OPINION FILED MAY 27, 1970.
ILLINOIS CRIME INVESTIGATING COMMISSION, APPELLEE,
ALBERT SARNO ET AL., APPELLANTS.
APPEAL from the Circuit Court of Cook County; the Hon. EDWARD
J. EGAN, Judge, presiding.
MR. JUSTICE CREBS DELIVERED THE OPINION OF THE COURT:
On February 8, 1968, the circuit court of Cook County ordered the defendants to appear before the Illinois Crime Commission and answer questions put to them by the Commission which was then investigating "juice" rackets. The defendants appeared before the Commission but invoked the fifth amendment to all questions asked. On March 21, 1968 the Commission moved the circuit court to enter an order pursuant to section 14 of the Illinois Crime Investigating Commission Act (Ill. Rev. Stat. 1967, ch. 38, par. 203-14) releasing the defendants from all liability to be prosecuted for any testimony they might give before the Commission and compelling the defendants to appear before the Commission and answer such questions as may be put to them. On January 30, 1969, the circuit court granted the motion.
Pursuant to the court's order, defendants appeared before the Commission but again invoked the fifth amendment. On May 9, 1969 the court entered judgment finding defendants in contempt of court and sentenced them to a term of six months in jail.
Defendants appeal from the judgment finding them guilty of contempt of court on several grounds. The first is that the circuit court was without jurisdiction to grant an express order of immunity under section 203-14 of the Illinois Crime Investigating Commission Act. Hence, the defendants argue, the entire order of the circuit court was void. While we agree that nowhere in section 203-14 is the circuit court given the express power to grant immunity to the defendants, we cannot agree that the order of the circuit court was void. The statute clearly gives the circuit court the power to compel the defendants to appear before the Commission and answer questions. The fact that the court also granted the defendants immunity would not deprive it of jurisdiction to order the defendants to appear before the Commission and answer its questions. By statute, immunity would attach as soon as the defendants would comply with the order and answer questions.
· · · ·
According to the court opinion on the Illinois Crime Investigating Commission, why did granting the defendants immunity not make the circuit court's order void? Explain in one to three sentences.
· · · ·
Simulation summary

crystal & space group & case & method & remark & result \\
\hline
cubic InAs & F$\bar{4}$3m, no. 216 & germanium substitutional on indium, defect charge +1, concentration 1e20 cm⁻³, carrier-phonon scattering not included & PBEsol (partly with r²SCAN force constants) + T-matrix and Boltzmann transport & the same calculation in r2SCAN missed its lab check on dopants that give free carriers; the defect's scattering is probably a little low; the host's gap nearly or wholly closes in this functional & avg. phonon-defect relaxation rate 1/τ$_{def}$ (f = 0.5 THz) 0.033 ns⁻¹; avg. phonon-defect relaxation rate 1/τ$_{def}$ (f = 1 THz) 1.6 ns⁻¹; avg. phonon-defect relaxation rate 1/τ$_{def}$ (f = 1.5 THz) 32 ns⁻¹; avg. phonon-defect relaxation rate 1/τ$_{def}$ (f = 2 THz) 49 ns⁻¹ \\
clean TiN(100) & - & reaction Ru(chd)(CO)3 → Ru(chd)(CO)2* + CO* (Ru(chd)(CO)3 = tricarbonyl(1,3-cyclohexadiene)ruthenium) at a full inhibitor layer of butanethiol (bound by BuSH → C4H9S* + ½ H2; 5.6 per nm²), less one molecule per cell,, 1.78 nm² supercell & rev-vdW-DF2//r²SCAN+rVV10 & not checked against measurements; from a constrained structure, not a true saddle; the inhibitors move aside, over an unknown barrier; the reference layer relaxed to a lower form; the true top may be higher & transition-state energy relative to the separated reactants 2.30 eV; activation barrier relative to the adsorbed state 2.74 eV; transition-state energy difference between the inhibited and uninhibited surfaces (inhibited − uninhibited, each at its best site) 2.76 eV \\
quartz (SiO$_{2}$) & P3$_{2}$21, no. 154 & boron-copper pair ($\mathrm{B_{Si}}$–$\mathrm{Cu_{i}}$), charge +1, C1 symmetry, atom: the defect's B, with 4 O and 1 Cu as neighbours & r2SCAN & - & on-site force constant along the stiffest axis (all other atoms fixed) 43.4 eV/Å²; middle eigenvalue of the on-site force-constant matrix with all other atoms held fixed 26.9 eV/Å²; lowest eigenvalue of the single-atom Hessian (all other atoms frozen) 14.4 eV/Å² \\
zinc-blende InP & F-43m & interstitial P, charge +2, spin 1/2, about C3v symmetry, nucleus: In with 4 P at 2.53 to 2.75 Å, 5.04 Å from the atom with the most spin, mean of 3 alike & HSE06 & this charge is never the stable one; the isotropic part lacks core polarization & ¹¹⁵In isotropic hyperfine constant 10.5 MHz; anisotropic ¹¹⁵In hyperfine interaction constant b (A∥ = a + 2b) 2.47 MHz \\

Computed values

Within r²SCAN+SOC, cubic CaCo3B (calcium cobalt boride) in Pm-3m, No. 221 (remark: doubtful: the run may have ended in a false, metastable or unconverged electronic or spin state) is found to have a magnetic moment of 0.7 μB per atom.

When FeB (Pnma) is measured, the saturation moment per atom is 0.56 μB (extrapolated to 0 K). FeB in Cmcm was studied in r2SCAN, where its magnetic moment equals 1.0 μB per atom.

tetragonal intermetallic MnCu in P4/mmm, No. 123 was studied in r2SCAN, where its magnetic moment equals 0.0 μB per atom.

monoclinic MnMoS4 (manganese tetrathiomolybdate) in P2/m, No. 10 was studied in r2SCAN, where its magnetic moment equals 0.8 μB per atom.

rutile vanadium(IV) oxide in P42/mnm, No. 136 was studied in LDA+U, where its magnetic moment equals 0.3 μB per atom.

tetragonal AgFeSe2 (silver iron selenide) in I-42d, No. 122 (lattice fixed to that of AgFeS2) was studied in HISS, where its magnetic moment equals 0.0 μB per atom.

L21 MnPd2In (external pressure of 2.5 GPa) was studied in r2SCAN, where its magnetic moment equals 1.1 μB per atom.

Within HSEsol, CsCl-type zirconium cobalt (remark: not the ground state) is found to have a magnetic moment of 0.5 μB per atom.

Within TM, cubic Mn4Co4BiSb3 (manganese cobalt bismuth antimonide) in P-43m, No. 215 is found to have a magnetic moment of 1.0 μB per atom.

tetragonal VHfTaO6 (vanadium hafnium tantalum oxide) in P42nm, No. 102 was studied in HSE06, where its magnetic moment equals 0.2 μB per atom.

rhombohedral intermetallic Ti3Al2 in R-3m, No. 166 was studied in HSE03, where its magnetic moment equals 0.3 μB per atom.

rhombohedral BaIrF6 (barium hexafluoroiridate(IV)) in R-3m, No. 166 (biaxial ε_∥ = -0.75%, (11-20) plane) was studied in r2SCAN, where its magnetic moment equals 0.1 μB per atom.

Within r2SCAN, MnCr2Se4 in P-1 (-3% biaxial strain in the (001) plane, other dimensions held) (remark: doubtful) is found to have a magnetic moment of 0.0 μB per atom.

Within PBEsol+SOC, tetragonal intermetallic Nb10FeRe in I4/mmm, No. 139 is found to have a magnetic moment of 0.0 μB per atom.

Mn2AlSi in Immm was studied in PBEsol, where its magnetic moment equals 1.0 μB per atom.

tetragonal intermetallic Ag4Co in I4/m, No. 87 was studied in BEEF-vdW, where its magnetic moment equals 0.3 μB per atom.

tetragonal intermetallic LuScTi4Co6 in I4/mmm, No. 139 (external pressure of 2.5 GPa) was studied in PBEsol, where its magnetic moment equals 0.0 μB per atom.

Within PBEsol, tetragonal intermetallic FeCu2Pt in P4/mmm, No. 123 is found to have a magnetic moment of 0.9 μB per atom.

Within LDA, Cd3FeCu2O6 in C2/m is found to have a magnetic moment of 0.3 μB per atom.

tetragonal Rb2MnI4 (rubidium manganese iodide) in I4/mmm, No. 139 (biaxial ε_∥ = -2.25%, (001) plane) was studied in optB86b-vdW+U, where its magnetic moment equals 0.0 μB per atom.

Experimentally, La2MnNiO6 (double perovskite, P21/c) has a saturation moment per atom of 0.496 μB (ceramic, low temperature). rhombohedral La2MnNiO6 was studied in PBEsol+SOC, where its magnetic moment equals 0.5 μB per atom.

Within SOGGA, tetragonal Fe5S4 (iron sulfide) in I4/m, No. 87 is found to have a magnetic moment of 0.5 μB per atom.

monoclinic intermetallic MnWPt10 in C2/m, No. 12 was studied in AM05 (remark: not the ground state), where its magnetic moment equals 0.4 μB per atom.

Within HSE03, tetragonal Au2 Mg1 Mn1 N2 Ni4 in I4/mmm, No. 139 ((100)-plane biaxial strain: -3%, cell clamped out of plane) (remark: not the ground state) is found to have a magnetic moment of 0.5 μB per atom.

Compound & Case & Functional & Remark & Log10 of the uptake rate on Mo(110) over that on SiO2 (150 °C) & Log10 of the uptake rate on Mo(110) over that on SiO2 (250 °C) & Log10 of the uptake rate on Mo(110) over that on SiO2 (350 °C) \\
\hline
bare Mo(110) versus amorphous SiO2 with 4.1 OH per nm² & initial uptake of tetraisopropoxohafnium with no inhibitor, precursor at 10 Pa & transition-state theory on optB88-vdW//r2SCAN+rVV10 (no better than guessing on published processes) & r2SCAN+rVV10 missed its lab check on sticking probabilities; first steps on ideal surfaces, not a film's selectivity; one patch of a glass that a learned potential made; the slab has a lower form; this approach missed its lab check on selectivity; uptake on Mo(110) may be too high & 0.0 & 0.0 & 0.0 \\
First-principles data

B1WC gives the mercury magnesium telluride Hg2MgTe3 (space group Imm2) a calculated smallest direct gap of 0.912 eV.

Simulation summary

According to r2SCAN, the (001) surface of Ir3In2Ga2 (space group P4/mmm) has a work function Φ of 4.8 eV. At the r2SCAN level, CuP₂SbZr₂ (space group R3m) shows a formation energy from the elements of -0.9 eV per atom. At the PBE perturbation theory for the electronic part and Born charges, with r²SCAN-D4 force constants level, TON-type SiO2 with 9 CF2 bridges shows a static dielectric constant (k value) of 3.82. At the PBEsol level, SiC: 4H-SiC with 1 Al and 2 C added, and 2 Si removed, in charge state −1, structure 9f6bad shows an energy referenced to the starting point of -0.21 eV. According to r2SCAN, TlLaTeSe (space group P3m1) has a formation energy from the elements of -1.5 eV per atom. According to PBE, LiBaNiGe (space group P21/m) has a formation energy from the elements of -0.4 eV per atom. At the r²SCAN+rVV10 level, CsLa₂Ni₄Th₂ (space group Immm) shows a density ρ of 7.47 g cm⁻³, a signed distance to the hull of all other phases (positive above) of 94 meV/atom, a cohesive energy (E_coh) of 4.81 eV per atom and a Fermi-level density of states of 0.89 per eV per atom. According to PBE, BaN₃Th₂ (011̄2) (space group P3̄m1) has a work function Φ of 2.0 eV. According to r2SCAN, SrSiF₆ (strontium silicofluoride) (space group R3̄) has a density ρ of 3.48 g cm⁻³, a signed distance to the hull of all other phases (positive above) of 31 meV/atom and a cohesive energy (E_coh) of 5.25 eV per atom. At the r²SCAN+rVV10 level, B₂Mo₃S₉ (space group P6̄2m) shows a density ρ of 3.91 g cm⁻³, a signed distance to the hull of all other phases (positive above) of 31 meV/atom and a cohesive energy (E_coh) of 4.94 eV per atom. In experiments on Sc2O2S (P63/mmc), the volume is 13.43 Å³/atom (diffraction). At the r²SCAN+rVV10 level, Sc₂O₂S (scandium oxysulphide) (space group P3̄m1) shows a V/N of 13 Å^3/atom. According to r2SCAN, Ba₃Gd₄O₉ (space group R3) has a density ρ of 6.95 g cm⁻³, a signed distance to the hull of all other phases (positive above) of 19 meV/atom and a cohesive energy (E_coh) of 6.35 eV per atom.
· · · ·
### Solution to this task
The statute clearly gives the circuit court the power to compel the defendants to appear before the Commission and answer questions, and also granting them immunity would not deprive it of jurisdiction to order this. By statute, immunity would attach as soon as the defendants complied with the order and answered questions.